Birthed from the foot of towering skyscrapers of downtown Chicago, stretching all the way to Santa Monica Pier, Route 66 was once the ultimate symbol of freedom. Referenced in countless songs, movies, and novels, “The Mother Road” served as a way to see America firsthand on your own terms. The final stretch of Route 66 is one the most remarkable, leading through the vast Mojave desert and down into the sunny Los Angeles basin. Just driving a portion of these 420 miles leads to incredible landscapes and quirky Americana in the form of roadside cafes, hotels, and towns that time forgot. Don’t miss out on these kitschy and nostalgia-drenched spots that transport you to the early days of American road tripping.

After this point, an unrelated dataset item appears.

"CH₃", "length_ang": 1.863, "bond_order": 0.87, "charge": -0.88, "angle_from_the_leaving_atom": 94}, {"atoms": "Si2–C4", "group": "CH₃", "length_ang": 1.866, "bond_order": 0.87, "charge": -0.89, "angle_from_the_leaving_atom": 95}, {"atoms": "Si2–O13", "group": "OH₂", "length_ang": 2.339, "bond_order": 0.2, "charge": -0.74, "hydrogen_bonds_accepted": 0, "angle_from_the_leaving_atom": 177}], "other_changing_bonds": [{"atoms": "O5–H34", "length_ang": 1.068, "bond_order": 0.58}, {"atoms": "O7–H34", "length_ang": 1.424, "bond_order": 0.25}], "other_imaginary_modes_counted_as_real_per_cm": ["20i"]}, {"point": "intermediate 1", "what": "an adduct", "molecules": "Si₂C₃H₁₅O₂⁺ + HSO₄⁻ + 3 H₂O", "free_energy_at_25_C_kJ_per_mol": {"ωB97M-V": 81.5, "PBE0-D3(BJ)": 89.9, "r²SCAN-D4": 90.5, "LC-ωPBE-D3(BJ)": 85.7, "ωB97M-V in C-PCM": 82.0}, "energy_without_thermal_terms_by_ωB97M-V_kJ_per_mol": 22.4, "centre": "Si2", "centre's_charge": 1.5, "centre's_neighbours": [{"atoms": "Si2–O5", "group": "OH(Si), which leaves", "length_ang": 2.081, "bond_order": 0.3, "charge": -0.85, "hydrogen_bonds_accepted": 0}, {"atoms": "Si2–C1", "group": "CH₃", "length_ang": 1.87, "bond_order": 0.87, "charge": -0.87, "angle_from_the_leaving_atom": 90}, {"atoms": "Si2–C3", "group": "CH₃", "length_ang": 1.868, "bond_order": 0.87, "charge": -0.89, "angle_from_the_leaving_atom": 89}, {"atoms": "Si2–C4", "group": "CH₃", "length_ang": 1.867, "bond_order": 0.87, "charge": -0.88, "angle_from_the_leaving_atom": 90}, {"atoms": "Si2–O13", "group": "OH₂", "length_ang": 2.009, "bond_order": 0.35, "charge": -0.7, "hydrogen_bonds_accepted": 0, "angle_from_the_leaving_atom": 177}]}, {"point": "saddle 2", "what": "Between the two ends of its descents, Si2–O5 breaks and H33 moves from O13 to O14.", "unstable_mode_per_cm": "66i", "that_mode_mostly_changes": ["Si2–O5"], "free_energy_at_25_C_kJ_per_mol": {"ωB97M-V": 82.3, "PBE0-D3(BJ)": 90.9, "r²SCAN-D4": 91.2, "LC-ωPBE-D3(BJ)": 86.8, "ωB97M-V in C-PCM": 82.5}, "energy_without_thermal_terms_by_ωB97M-V_kJ_per_mol": 24.8, "centre": "Si2", "centre's_charge": 1.51, "centre's_neighbours": [{"atoms": "Si2–O5", "group": "OH(Si), which leaves", "length_ang": 2.288, "bond_order": 0.2, "charge": -0.87, "hydrogen_bonds_accepted": 0}, {"atoms": "Si2–C1", "group": "CH₃", "length_ang": 1.863, "bond_order": 0.87, "charge": -0.89, "angle_from_the_leaving_atom": 87}, {"atoms": "Si2–C3", "group": "CH₃", "length_ang": 1.864, "bond_order": 0.88, "charge": -0.89, "angle_from_the_leaving_atom": 86}, {"atoms": "Si2–C4", "group": "CH₃", "length_ang": 1.865, "bond_order": 0.87, "charge": -0.88, "angle_from_the_leaving_atom": 84}, {"atoms": "Si2–O13", "group": "OH₂", "length_ang": 1.911, "bond_order": 0.42, "charge": -0.69, "hydrogen_bonds_accepted": 0, "angle_from_the_leaving_atom": 177}], "other_changing_bonds": [{"atoms": "O13–H33", "length_ang": 1.024, "bond_order": 0.66}, {"atoms": "O14–H33", "length_ang": 1.558, "bond_order": 0.17}]}, {"point": "the products' complex", "molecules": "SiC₃H₁₀O + HSO₄⁻ + SiH₄O + H₃O⁺ + 2 H₂O", "free_energy_at_25_C_kJ_per_mol": {"ωB97M-V": 36.2, "PBE0-D3(BJ)": 30.2, "r²SCAN-D4": 30.9, "LC-ωPBE-D3(BJ)": 35.4, "ωB97M-V in C-PCM": 35.5}, "energy_without_thermal_terms_by_ωB97M-V_kJ_per_mol": -20.4, "centre": "Si2", "centre's_charge": 1.58, "centre's_neighbours": [{"atoms": "Si2–O5", "group": "OH(Si), which leaves", "length_ang": 3.913, "bond_order": 0, "charge": -0.89, "hydrogen_bonds_accepted": 1}, {"atoms": "Si2–C1", "group": "CH₃", "length_ang": 1.861, "bond_order": 0.84, "charge": -0.91}, {"atoms": "Si2–C3", "group": "CH₃", "length_ang": 1.858, "bond_order": 0.85, "charge": -0.91}, {"atoms": "Si2–C4", "group": "CH₃", "length_ang": 1.861, "bond_order": 0.84, "charge": -0.91}, {"atoms": "Si2–O13", "group": "OH", "length_ang": 1.707, "bond_order": 0.66, "charge": -0.82, "hydrogen_bonds_accepted": 2}]}], "barrier": {"at_25_C_kJ_per_mol": {"ωB97M-V": 87.3, "PBE0-D3(BJ)": 95.3, "r²SCAN-D4": 95.7, "LC-ωPBE-D3(BJ)": 91.4, "ωB97M-V in C-PCM": 86.2}, "range_over_the_methods_kJ_per_mol": 9.5, "that_range_as_percent_of_ωB97M-V's_barrier": 11, "by_ωB97M-V_it_runs": "from the separate reactants to saddle 1", "its_parts_by_ωB97M-V_kJ_per_mol": {"energy_in_a_vacuum": 6.3, "the_continuum": 25.4, "zero_point_energy": 4.4, "thermal_enthalpy": 2.1, "minus_T_times_entropy": 49.1}, "the_same_rise_by_the_structures'_B3LYP-D4_kJ_per_mol": 95.9}, "rates": [{"celsius": 25, "barrier_by_ωB97M-V_kJ_per_mol": 87.3, "log10_of_the_rate_per_second_with_1_mol_per_L_of_etchant_with_its_parts_together": {"ωB97M-V": -2.5, "PBE0-D3(BJ)": -3.9, "r²SCAN-D4": -4.0, "LC-ωPBE-D3(BJ)": -3.2, "ωB97M-V in C-PCM": -2.3}}, {"celsius": 80, "barrier_by_ωB97M-V_kJ_per_mol": 96.8, "log10_of_the_rate_per_second_with_1_mol_per_L_of_etchant_with_its_parts_together": {"ωB97M-V": -1.5, "PBE0-D3(BJ)": -2.7, "r²SCAN-D4": -2.7, "LC-ωPBE-D3(BJ)": -2.1, "ωB97M-V in C-PCM": -1.3}}, {"celsius": 160, "barrier_by_ωB97M-V_kJ_per_mol": 110.7, "log10_of_the_rate_per_second_with_1_mol_per_L_of_etchant_with_its_parts_together": {"ωB97M-V": -0.4, "PBE0-D3(BJ)": -1.4, "r²SCAN-D4": -1.4, "LC-ωPBE-D3(BJ)": -0.9, "ωB97M-V in C-PCM": -0.3}}], "another_path": {"mechanism": "direct: no adduct of the new group was found to lie on the path", "points": ["the reactants' complex", {"point": "saddle 3", "what": "Between the two ends of its descents, Si2–O13 forms, Si2–O5 breaks, H33 moves from O13 to O14 and H34 moves from O7 to O5.", "unstable_mode_per_cm": "73i", "that_mode_mostly_changes": ["Si2–O13"], "free_energy_at_25_C_kJ_per_mol": {"ωB97M-V": 90.6, "PBE0-D3(BJ)": 98.6, "r²SCAN-D4": 99.3, "LC-ωPBE-D3(BJ)": 94.7, "ωB97M-V in C-PCM": 90.8}, "energy_without_thermal_terms_by_ωB97M-V_kJ_per_mol": 37.0, "centre": "Si2", "centre's_charge": 1.51, "centre's_neighbours": [{"atoms": "Si2–O5", "group": "OH(Si), which leaves", "length_ang": 1.867, "bond_order": 0.45, "charge": -0.84, "hydrogen_bonds_accepted": 0}, {"atoms": "Si2–C1", "group": "CH₃", "length_ang": 1.863, "bond_order": 0.88, "charge": -0.88, "angle_from_the_leaving_atom": 97}, {"atoms": "Si2–C3", "group": "CH₃", "length_ang": 1.861, "bond_order": 0.88, "charge": -0.89, "angle_from_the_leaving_atom": 97}, {"atoms": "Si2–C4", "group": "CH₃", "length_ang": 1.865, "bond_order": 0.87, "charge": -0.88, "angle_from_the_leaving_atom": 98}, {"atoms": "Si2–O13", "group": "OH₂", "length_ang": 2.472, "bond_order": 0.15, "charge": -0.76, "hydrogen_bonds_accepted": 0, "angle_from_the_leaving_atom": 176}], "other_changing_bonds": [{"atoms": "O5–H34", "length_ang": 1.067, "bond_order": 0.58}, {"atoms": "O7–H34", "length_ang": 1.425, "bond_order": 0.24}]}, "the products' complex"], "barrier_at_25_C_kJ_per_mol": {"ωB97M-V": 90.6, "PBE0-D3(BJ)": 98.6, "r²SCAN-D4": 99.3, "LC-ωPBE-D3(BJ)": 94.7, "ωB97M-V in C-PCM": 90.8}}, "net_reaction": {"about": "That bond's reaction with the neutral reagent, between separate molecules in the continuum with no explicit water, each at 1 mol/L but for water, which is pure. Against eight measured equilibria, ωB97M-V's net reactions are 28 kJ/mol (109%) too favourable for the four in which HF replaces a borate's OH, and 6 (47%) off on average for the rest.", "smiles": "C[Si](C)(C)O[SiH3] + O >> C[Si](C)(C)O + O[SiH3]", "free_energy_at_25_C_kJ_per_mol": {"ωB97M-V": 7.7, "PBE0-D3(BJ)": 8.8, "r²SCAN-D4": 7.4, "LC-ωPBE-D3(BJ)": 10.3, "CCSD(T)": 9.7, "ωB97M-V in C-PCM": 8.1}, "energy_without_thermal_terms_by_ωB97M-V_kJ_per_mol": 21.9},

California’s Route 66 begins in the small town of Needles. There’s not much here, but with much of the desert, that’s the appeal! There are a few small old motels from Route 66’s prime, as well as a few old diners and foodstands: The Wagon Wheel Restaurant, Gus’ Fresh Jerky, and the Honey Stand. There’s also an old schoolhouse museum in the nearby town of Essex.
Mojave Desert National Preserve
Slightly north of Route 66 is the expansive Mojave Desert National Preserve. It doesn’t get much more remote than this 1.6 million acre wilderness containing incredible sand dunes, volcanic cinder cones, desert tortoises, and the iconic Joshua Trees. Smack dab in the middle of the Mojave stands Kelso Depot, an old train station used by Union Pacific to service the blossoming and lucrative ports of Los Angeles.

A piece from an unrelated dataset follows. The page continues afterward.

PBE0-D3(BJ) structures, for the single steps that a search with the learned potential OrbMol-v2 found likeliest. Saddles have transition-state theory's rates, and bonds that break without one a ceiling, from rejoining at every collision. The rates are for 10 Pa of the vapour in 100 Pa of N2, and are forward ones alone, so less is lost where the products rejoin. Surfaces, chains and routes of several steps aren't counted, and can be far faster. Against 5 measured rates of silanes' and aluminium alkyls' eliminations at high pressure, the rates were off by a mean factor of 18.1 in ωB97M-V, 19.8 in PBE0-D3(BJ) and 86.0 in r²SCAN-D4. As free-energy barriers, in ωB97M-V, 8 differences between them of over 0.2 eV (0.68 on average) were 29% off, and 100% had the right sign. So ωB97M-V missed our pass mark (tenfold, with differences under 50% off and 85% right in sign). No transition metal's rate was checked, nor the slowing at low pressure. These rates aren't in the simulation.", "Rh(acac)3": {"fastest_at_400_°C": "Rh(acac)3 → Rh(acac)2 + acac", "log10 of a ceiling on the calculated channels' forward rate per second at 200, 300 and 400 °C": {"ωB97M-V": [-8.3, -3.0, 0.8], "PBE0-D3(BJ)": [-8.3, -2.9, 0.8], "r²SCAN-D4": [-11.1, -5.8, -1.7], "ωB97M(2)": [-11.8, -5.9, -1.7]}}, "Al(CH3)3": {"fastest_at_400_°C": "Al(CH3)3 → Al(CH3)2 + CH3", "log10 of a ceiling on the calculated channels' forward rate per second at 200, 300 and 400 °C": {"ωB97M-V": [-21.6, -14.8, -9.9], "PBE0-D3(BJ)": [-18.9, -12.6, -8.1], "r²SCAN-D4": [-17.6, -11.4, -7.1], "ωB97M(2)": [-21.1, -14.3, -9.6], "CCSD(T)": [-20.3, -13.7, -9.0]}}}}, "simulated_growth": {"about": "Simulated every 25 °C. Growth is the metal's atoms a nm² in the last cycle, and counts from 0.15. It's unlimited, as in chemical vapour deposition, if it's over 30 or if a dose of the precursor by itself still deposits over a quarter as much after 200 to 1,600 s of it, on the shared steps, which lack any traps that this cycle's add. That deposit may then still be changing, by tenfold or more. What one reactant deposits otherwise is named at about that share, and etching is a net loss of the metal. Such rates assume an endless supply of gas. Self-limited growth needn't be saturated, since the cycle may clear the residues that stop a reactant by itself: in one such cycle, a tenfold dose of Al(CH3)3 gave 2 to 7 times as much Al at 300 to 500 °C. A window is where growth is self-limited, the metal's share of the deposit is within 9 at.% of the film's, the precursor doesn't go on depositing with its residues, and no foreign solid is named. One is named only if it's favoured at the end of every dose (in unlimited growth, of the precursor's), among the elements and the incomplete set of compounds, nearly all binary, that were calculated. The face also has to hold over one atom a nm² of each of its foreign elements, even if only in whole ligands, so a solid may be favoured within a window too. Of several, the one that gains most for each of its atoms is named, though another may be more stable. That test can rest on a trace of adatoms, whose chemical potential is numerically unsure by 0.3 eV or more, and which may be far too few for that solid to grow. All four functionals put every checked deposition from a halide, a carbonyl or RuO4 too far uphill, by about half of its enthalpy's mean size, so a lack of growth, or etching, may be false even where they agree.", "doubt": "In the model all sites are alike, and each fragment and top has the best place that was found, so on this face every site can act as the step's edge, and the terraces have no paths of their own. The precursor's carbon has no sink in the model's main runs, so any that stays shuts the face, and limits the growth by assumption. A lack of deposition by the precursor alone, or a window's upper end, is therefore no sign that it's stable. In the other limit, if its carbon can also become graphite with no barrier, which may be too easy, the precursor alone first goes on depositing at 200 °C in rev-vdW-DF2. Only bare C atoms and chains become graphite, so any other fragments can jam the face, and delay that by over 100 K. Near or below the simulated amounts of C*, DFT's layers rebuild the face or react, so their saturation is unsure, and a real face may go on reacting.", "rev-vdW-DF2": {"outcomes": {"50 to 650 °C": "no growth of Rh, with solid C favoured"}, "°C": [100, 150, 200, 250, 300, 350, 400], "Rh in a cycle": [0, 0, 0, 0, 0, 0, 0], "Al in a cycle": [0, 0, 0, 0, 0, 0.0091, 0.014], "Rh from the precursor alone, with no sink for its carbon": [0, 0, 0, 0, 0, 0, 0], "Rh from the precursor alone, if its residues can form solids, and its carbon graphite, with no barrier": [0, 0.0053, 0.21, 2.3, 20, 140, 690], "still_changing_in_the_last_cycle": "225 and 325 to 600 °C", "C left in broken ligands by its first dose": [12, 12, 9.3, 9.0, 9.1, 8.9, 8.5], "at_400_°C_where_the_cycles_give_no_growth": {"left_on_each_nm2": {"Al*": 14, "Al(CH3)*": 8.9, "C2*": 8.2, "C*": 1.1}}}, "r²SCAN+rVV10": {"outcomes": {"50 to 650 °C": "no growth of Rh, with solid C favoured"}, "°C": [100, 150, 200, 250, 300, 350, 400], "Rh in a cycle": [0, 0, 0, 0, 0, 0, 0], "Rh from the precursor alone, with no sink for its carbon": [0, 0, 0, 0, 0, 0, 0], "Rh from the precursor alone, if its residues can form solids, and its carbon graphite, with no barrier": [0, 0.005, 0.02, 0.38, 6.3, 69, 460], "still_changing_in_the_last_cycle": "275 and 425 to 650 °C", "C left in broken ligands by its first dose": [13, 13, 11, 9.3, 9.4, 9.5, 9.5], "at_400_°C_where_the_cycles_give_no_growth": {"left_on_each_nm2": {"Al*": 17, "Al(CH3)*": 9.4, "C2*": 7.4, "C*": 1.4}}}, "optB88-vdW": {"outcomes": {"50 to 650 °C": "no growth of Rh, with solid C favoured"}, "°C": [100, 150, 200, 250, 300, 350, 400], "Rh in a cycle": [0, 0, 0, 0, 0, 0, 0], "Al in a cycle": [0, 0, 0, 0, 0, 0.0059, 0.0069], "Rh from the precursor alone, with no sink for its carbon": [0, 0, 0, 0, 0, 0, 0], "Rh from the precursor alone, if its residues can form solids, and its carbon graphite, with no barrier": [0, 0.016, 0.3, 3.2, 31, 210, 1100], "still_changing_in_the_last_cycle": "325 to 650 °C", "C left in broken ligands by its first dose": [13, 12, 9.1, 9.0, 9.1, 8.8, 8.3], "at_400_°C_where_the_cycles_give_no_growth": {"left_on_each_nm2": {"Al*": 14, "Al(CH3)*": 8.9, "C2*": 8.0, "C*": 0.98}}}, "RPBE": {"outcomes": {"50 to 225 °C": "no growth of Rh, with solid C favoured", "250 to 450 °C": "no growth of Rh, with solid RhAl favoured", "475 to 650 °C": "no growth of Rh, with solid C favoured"}, "°C": [100, 150, 200, 250, 300, 350, 400], "Rh in a cycle": [0, 0, 0, 0, 0, 0, 0], "Al in a cycle": [0, 0, 0, 0, 0, 0, 0.0069], "Rh from the precursor alone, with no sink for its carbon": [0, 0, 0, 0, 0, 0, 0], "Rh from the precursor alone, if its residues can form solids, and its carbon graphite, with no barrier": [0, 0, 0, 0, 0, 0, 0], "still_changing_in_the_last_cycle": "225 and 400 to 650 °C", "C left in broken ligands by its first dose": [0, 0, 0, 0, 0, 0, 0], "at_400_°C_where_the_cycles_give_no_growth": {"left_on_each_nm2": {"Al*": 13, "Al(CH3)*": 5.6, "C*": 5.3, "C2*": 2.7}}}, "rev-vdW-DF2, if every adsorbate crowds every other": {"50 to 250 °C": "no growth of Rh, with solid C favoured", "275 to 650 °C": "no growth of Rh, with solid RhAl favoured"}}, "one_simulated_cycle": {"about": "Cycle 100 of rev-vdW-DF2's simulation at 400 °C, on each nm². Only the largest amounts are given.", "doses": [{"dose": "Rh(acac)3", "gases_given_off_less_taken_up": {"CH4(g)": 0.0068}, "left_after_its_purge": {"Al*": 14, "Al(CH3)*": 8.9, "C2*": 8.2, "C*": 1.1}}, {"dose": "Al(CH3)3", "gases_given_off_less_taken_up": {"CH4(g)": 0.026, "Al(CH3)3(g)": -0.014}, "left_after_its_purge": {"Al*": 14, "Al(CH3)*": 8.9, "C2*": 8.2, "C*": 1.1}}], "atoms_still_piling_up_in_each_cycle": {"C": 0.011}}, "simulated_window_up_to_400_°C": {"rev-vdW-DF2": "none", "r²SCAN+rVV10": "none", "optB88-vdW": "none", "RPBE": "none", "agreement": "No functional has one.", "rev-vdW-DF2, if every adsorbate crowds every other": "none"}}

Novelty lovers will swoon for this famous restaurant miles away from anything else surrounded by desert. Popularized by the movie of the same name, this hole-in-the-wall joint in Newberry Springs is worth the trip if you’re already out in the middle of nowhere.
The Wigwam Hotel
Once you push past the Mojave and break through the welcome, lush mountains of San Bernardino and Angeles National Forest, check out the Wigwam Hotel. The Wigwam is kind of an Airbnb experience before Airbnb was a thing. Every single room is built into a large (heavily-anglicanized) teepee structure. It’s not authentic in many ways, but it is certainly authentic Americana and grade-A kitsch. While the Wigwam certainly isn’t a luxury motel, it’s not half bad. It’s fun, affordable, and a great place to pull off for a night.
Cruise Around Los Angeles
The final miles of Route 66 in California will take you straight through Los Angeles. Make sure to detour to drive through the Hollywood hills, cruise Mulholland Drive, and visit some of the most iconic movie and TV filming locations (we made a guide for you). Or, grab some excellent tacos from one of the thousands of food trucks.
The Santa Monica Pier
What better way to end your journey on Route 66 than jumping in the ocean? If an invigorating, cold-water swim isn’t your thing, you can just appreciate it from a safe distance while grabbing a bite on the iconic Santa Monica Pier. Try aiming for a weekday if you can, as this is one of the most popular tourist destinations in all of LA. After 420 miles of driving, you deserve a relaxing day at the beach!